## THE PROBLEM
List the personal names of all the people named in the blog text about a gathering with friends.

## SELECTED EXCERPT
*-*-*

At first my parents didn't feel comfortable with this habit, but soon they didn't say anything, as long as I come back before 12. But when I was still a student, I seldom follow them, only during school holidays. Then during Chinese New Year, I will follow my cousins to eat satay and Malay's food at Kampung Seberang, which provides your various choices, I like to go there, it just too far from my house. I guess, this is what youth todays will do especially at night, and especially when they separated for so long and take this chance to be together and chit-chat about themselves.

This night, I made a record. I went to "lim teh" at Lake Park for FOUR hours! I don't know what the "tauke" feel as we sat there for that long, *laugh We chatted until 10pm then we went back. Fock Keong, the guy who are going to become Singaporean as he works there right now comes back to get this result, was asking for this gathering, and of cause, he is the one who paid, * LOL As he didn't come back at last Chinese New Year, sure we will spend time with him and chit-chat. Quite miss him because the visiting last time become a bit lame without his noisy sounds, *laugh But actually Kok Wei was the one who share the story most, about his life as a temporary teacher, and hearing stories about Siew Jing, our classmate and his colleague now. His experience will help him and me a lot, as both of us want to become a teacher, but it depends on God. I surrender to Him. Really have a nice chat tonight, until our parents called us and asked where we were, only Fock Keong didn't receive any call, just busy messaging, but still he share a bit of his work and life over there, but I think we just "ket" more than chit-chat. It really fun, until we didn't realize the time past so fast.

I think, this is what a gathering called, although we had only six people at first and left four in the end, but still we enjoyed the time together happily, for me. We really have long time not to see them, especially the "Singaporean", others we were together during Chinese New Year. Next time we should have a reunion, eat steamboat together...Suddenly miss my friends in Bintangor, I didn't go there to have gathering with them during Chinese New Year as they ask to, I always hate that I can't spend long time with them.

I like this habit, although it will cause me heavier, but to have more strong relationship among friends, this is one of the best way. Miss that time, where can we have that again?

2008年3月11日 星期二

STPM 2007 Result

Finally!
It has been released...
Thanks God, I got the gift from Your Hand again,
just like when I was taking SPM result two years ago...
Another suprising big gift from You!

*-*-*

## SOURCE INFORMATION
crystal, symmetry, case, method, remark, result, lab value
NbV2In, P4/mmm, -, DFT-LDA, -, DOS near EF (about ±0.4 eV) 0.855 states/eV per atom; mixing enthalpy with respect to P4/mmm Nb₃In and P4/mmm V₃In 39.20 meV/atom, -
Cs2SrSnTe4, I-42m, on the lattice of Rb2SrSnTe4, DFT (PBEsol), -, theoretical direct band gap 1.184 eV, -
ZnMgSi₂As₄, "Pc, No. 7", -, DFT (r2SCAN), -, theoretical density 4.110 g/cm^3; mean NN distance 2.392 angstrom; a 6.545 angstrom; b-axis length 6.811 angstrom; unit-cell parameter c 10.39 angstrom; cell angle beta (conventional cell) 129.0 degrees, -
Mo₆NbV, "Amm2, No. 38", -, TPSS, -, DOS near EF (about ±0.2 eV) 0.534 states/eV per atom, -
Ti₂Mg₂SrO₇, "Imm2, No. 44", "uniaxial [100] strain of -3%, laterally clamped", hybrid DFT (HSE06), -, theoretical electronic band gap 3.83 eV, -
BeNaAs, "P6̄m2, No. 187", -, PET-OMat-S+D3(BJ) (machine-learned potential), -, B0 49 GPa, -
β-V₂O₅, "P2₁/m, No. 11", under uniaxial strain of +1.2% in the [100] direction, rVV10, without LO-TO splitting, highest optical phonon frequency at Γ 1044 1/cm, "unstrained V2O5 (P21/m): highest zone-centre phonon = 1017 cm⁻¹ (powder, Raman spectroscopy)"
InYLi₂SeS₃, "Pm, No. 6", -, DFT (r2SCAN), -, theoretical density 4.008 g/cm^3; mean NN distance 2.663 angstrom; a 6.686 angstrom; b-axis length 3.869 angstrom; unit-cell parameter c 6.702 angstrom; cell angle beta (conventional cell) 110.2 degrees, -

*-*-*

## WRITTEN ANSWER
Fock Keong, Kok Wei, Siew Jing